Exercise details: Find all lines below containing the string "doping" and return them.

Input data:

Crystal	Space group	Case	Method	Remark	Result	measured
ZnIn2TeS3	No. 10	-	ensemble Monte Carlo (on r2SCAN's valleys corrected by HSE06)	-	(v_peak − vd(2E_peak))/v_peak for electrons 20 %; electron peak velocity v_peak 1.07 10⁷ cm/s; field E at which electron vd reaches 90% of v_max 38 kV/cm; electron mobility parallel to the electric field (Monte Carlo) 370 cm² V⁻¹ s⁻¹; electron peak-velocity field 56 kV/cm; ensemble-averaged electron energy at a field strength of 100 kV/cm 0.218 eV	-
V4Mo2C5	C2/m	-	GGA-PBEsol	-	rigidity modulus 172 GPa; modulus of elasticity in tension 419 GPa	-
Se8S	No. 13	temperature: 300	Boltzmann equation in r2SCAN+rVV10	-	orientation-averaged phonon thermal conductivity at room temperature from r²SCAN Boltzmann transport calculations 0.95 W/(m K); minimum over directions of the lattice thermal conductivity κl at room temperature from r2SCAN Boltzmann transport 0.39 W/(m K); r2SCAN Boltzmann-transport lattice thermal conductivity anisotropy (highest/lowest direction) at room temperature 4.98; r2SCAN BTE mode-averaged phonon linewidth normalized by frequency at room temperature 5.15 %; r2SCAN BTE coherent share of κ_lat at room temperature 19.04 %	-
Ca2Y3Zn2N5	No. 139	-	r²SCAN	-	volume per atom 15.1 Å³/atom	-
AgGe2Br5(312) slab	No. 12	-	r2SCAN+rVV10	perhaps lowered by a distortion	E_surf 0.23 J/m^2	-
Cu2Al2Te3Se	C2	-	r2SCAN+rVV10	-	volume per atom 25.6 Å³/atom	-
NaBa2La2AsS4	C2/m	carriers: holes	HSE06	-	smallest principal hole effective mass (HSE06) 0.48 m_e; maximum effective mass of holes over all directions with the HSE06 hybrid functional 8.42 m_e; assured hole DOS mass mdh calculated with the HSE06 hybrid functional 1.70 m_e; HSE06 hole complexity factor 1.9; assured valence-band Fermi surface complexity factor Nv*K* from HSE06 1.8; minimum vertical separation between the two highest valence bands near the VBM (HSE06) 0.59 eV	-
Ti3O5	C2/m	-	r2SCAN+U	-	crystallographic density Dx 4.13 g/cm³; energy relative to competing phases 32 meV/atom	density = 4.24 g/cm³ (monoclinic, theoretical density)
Y5Cd2Bi	No. 140	-	r²SCAN	-	volume per atom 28.6 Å³/atom	-
CuGeO3	No. 62	-	r2SCAN+U	-	maximum atomic magnetic moment μ_max 0.71 μB; saturation magnetic polarisation Js 0.00 T; E(lowest non-FM order) − E(FM) -36 meV per magnetic atom	-
SrPb4Te5	No. 71	-	r2SCAN+rVV10	-	bulk elastic modulus 43 GPa	-
PdCd	P63/mmc	-	r²SCAN	-	volume per atom 17.3 Å³/atom	PdCd (P4/mmm): volume = 16.64 Å³/atom (diffraction)
Tl2Au4S3	Pmmn	-	r²SCAN	-	formation energy from the elements -0.31 eV/atom	-
KLiLaTaO5	No. 129	-	HSE06	-	calculated electronic band gap 4.93 eV	-
AlZr6N8	No. 225	-	r²SCAN	-	volume per atom 12.2 Å³/atom	-
Ge2As2S7	No. 14	-	r²SCAN	-	volume per atom 28.8 Å³/atom	-
Ge3Ir2S3	No. 148	-	r2SCAN+rVV10	-	volume per atom 18.0 Å³/atom	-
Ni2MnS3	R3m	-	r²SCAN	-	total magnetic moment per atom 0.00 Bohr magnetons per atom	-
tetragonal Ruddlesden–Popper La4Ni3O10	-	-	r²SCAN	-	volume per atom 12.1 Å³/atom	La4Ni3O10 (Cmce): volume = 12.16 Å³/atom (diffraction)
Sc3Hf2TaB12(30-34) slab	No. 191	-	r²SCAN	-	E_vac − EF 3.86 eV	-
AgZn2BO4	I-42m	-	HSE06	-	total magnetic moment per atom 0.00 Bohr magnetons per atom	-
SrTa3O6	No. 71	-	r²SCAN	-	volume per atom 12.5 Å³/atom	-
Sr4As2O	No. 139	-	G0W0 with spin-orbit coupling	-	calculated electronic band gap 2.32 eV	-
InGaTeSe	No. 160	temperature: 300, bands: hse06, carriers: electrons, doping: 19	strained cells' stresses (r2SCAN+rVV10)	-	longitudinal modulus used as AMSET input 49 GPa	-
IrTe3(011) slab	No. 58	-	r2SCAN+rVV10	-	E_surf 0.77 J/m^2	-
In7AlAs8	No. 216	-	r²SCAN	-	r2SCAN electronic dielectric constant 11.97	-
Ru2Ir	No. 194	wavelength: 633, thickness: 10	GGA-PBEsol	-	minimum principal-axis plasma energy ħω_p,min 7.08 eV; second-largest principal plasma energy ħω_p as a fraction of the largest 1; reflectivity R(λ = 633 nm) 76 %; plasmonic quality factor −ε1/ε2 at 633 nm 0.61; CIELAB lightness 89; a* (+ red, − green) 0.00	-
ZnInGaSnO6	R3	temperature: 300, bands: hse06, carriers: electrons, doping: 19	r2SCAN's bands fitted to HSE06's (with spin-orbit coupling)	-	HSE06+SOC band gap of the bands used 3.29 eV	-
Na2MgNb4O8	No. 13	-	the Bethe-Salpeter equation (on r2SCAN's bands)	-	Eb^BSE (lowest singlet exciton) 0.201 eV	-
Al2O3	No. 12	-	r²SCAN	-	bulk elastic modulus 117 GPa	Al2O3 (phase not stated): bulk modulus = 250 GPa (298 K, adiabatic)
LiMgTiNbO6	No. 146	-	r2SCANh	-	volume per atom 10.5 Å³/atom	-
Cu3TaTe2Se2	Cmm2	temperature: 300	r²SCAN	-	κL along c at room temperature (r2SCAN-BTE) 4.01 W/(m K)	-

Calculated properties

Task: estimate the r2SCAN+rVV10 + harmonic transition-state theory on rescaled r2SCAN geometries and vibrations result for diffusion of interstitial boron in iridium (space group Fm-3m) (under 1 bar each of B2H6 and H2, as if the solution stayed dilute and no compound formed) (remark: the same calculation in r2SCAN missed its lab check on diffusivities; beyond the dilute limit, so only a formal value).
Answer: log10 P (permeability in atoms/m/s, T = 400 °C) 3.5 and log10 P (permeability in atoms/m/s, T = 800 °C) 12.7

Q: What does optB86b-vdW on r2SCAN geometries give for Au on Hf's site in HfN (space group Fm-3m) (rich limits set by the pure elements or spontaneous vacancies, ignoring other compounds) (remark: not checked against measurements)?
A: The solution energy of Au under Hf-rich conditions, relative to bulk Au is 5.68 eV and the solution energy of Au under N-rich conditions, relative to bulk Au is 4.03 eV.

Q: What does optB88-vdW on rev-vdW-DF2 geometries give for an ordered monolayer of the thiol C12H10S (R-SH → RS* + H*, R = biphenyl-4-yl, H* on a surface anion) on clean TiO2 anatase (101) (5.17 molecules per nm², 2 per cell) (remark: not checked against measurements)?
A: The energy of reaction per attached molecule starting from the unfunctionalised substrate and the gas (negative if downhill) is -1.18 eV.

Q: What does DFT-r2SCAN give for an O vacancy with added F near the interface of orthorhombic Hf0.5Zr0.5O2(100) on amorphous SiO2 (0.7 Å into the orthorhombic Hf0.5Zr0.5O2 from interface 1) (remark: one site in one model; shallow levels aren't counted)?
A: The stable charge across the gap of orthorhombic Hf0.5Zr0.5O2 is 1 e.

Q: What does transition-state theory on r2SCAN+rVV10 give for tetrakis(dimethylamido)hafnium adsorbed on a full inhibitor layer of ethanol (bound by EtOH + OH* → C2H5O* + H2O; 5.6 per nm²) on Cu2O(100) with a bridging OH density of 5.6 nm⁻², as a model of the native oxide on Cu (1.43 nm² cell, gas at 10 Pa) (remark: not checked against measurements; with estimated vibrations)?
A: The log10 of the fractional coverage of physisorbed or chemisorbed intact molecules in equilibrium with the gas at 250 °C, not counting reactions is -10.4.

Task: estimate the transition-state theory on ωB97M-V//r2SCAN+rVV10 with a CCSD(T) cluster correction result for the etch step (*Si)SiH(OH)2 + H2O(g) → *SiH + SiH(OH)3(g) (H2O breaking the last Si-Si back bond) on Si(111) with a full layer of H, one on each top Si atom (1.15 nm² cell) (remark: r2SCAN+rVV10 missed its lab check on barriers).
Answer: log10 of the rate per vacant site in s⁻¹ for barrier crossing from the gas phase, 1 Torr and 25 °C -16.5, log10 of the rate per vacant site in s⁻¹ for barrier crossing from the gas phase, 1 Torr and 250 °C -8.6, log10 of the rate per vacant site in s⁻¹ for barrier crossing from the gas phase, 1 Torr and 600 °C -4.2, log10 k_ads→TS (s⁻¹) at 25 °C, adsorbed state as reactant -11.6, log10 k_ads→TS (s⁻¹) at 250 °C, adsorbed state as reactant -1.5 and log10 k_ads→TS (s⁻¹) at 600 °C, adsorbed state as reactant 3.9

Task: estimate the r2SCAN+rVV10 result for a free-standing (100) film of 6 cation layers cut from θ (C2/m) Al2O3 (indexed on a 11.8 × 2.9 × 5.6 Å cell, 2×1 cell, with 1 NH3 taken up on each face per 33 Å² cell) (remark: not checked against measurements).
Answer: ECN of cation layer 1 from each surface, averaged over the two sides 4.7, ECN of cation layer 2 from each surface, averaged over the two sides 4.9 and ECN of cation layer 3 from each surface, averaged over the two sides 4.9

Task: estimate the harmonic transition-state theory on r2SCAN+rVV10//rev-vdW-DF2 result for the reaction Ni(iPr-dad)* → Ni* + iPr-dad* on Ni/Si-terminated NiSi(111) (iPr-dad: 1,4-diisopropyl-1,4-diazabutadiene) (remark: the same calculation in rev-vdW-DF2 missed its lab check on barriers; the surface itself rearranges; the barrier may be too low, as DFT didn't follow the whole path; the barrier may be far too high, as the path may not begin at the reactant's lowest pose).
Answer: log10 of the reverse rate constant in s⁻¹ at 300 °C, per site at unit coverages -1.6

Response for this exercise:
InGaTeSe	No. 160	temperature: 300, bands: hse06, carriers: electrons, doping: 19	strained cells' stresses (r2SCAN+rVV10)	-	longitudinal modulus used as AMSET input 49 GPa	-
ZnInGaSnO6	R3	temperature: 300, bands: hse06, carriers: electrons, doping: 19	r2SCAN's bands fitted to HSE06's (with spin-orbit coupling)	-	HSE06+SOC band gap of the bands used 3.29 eV	-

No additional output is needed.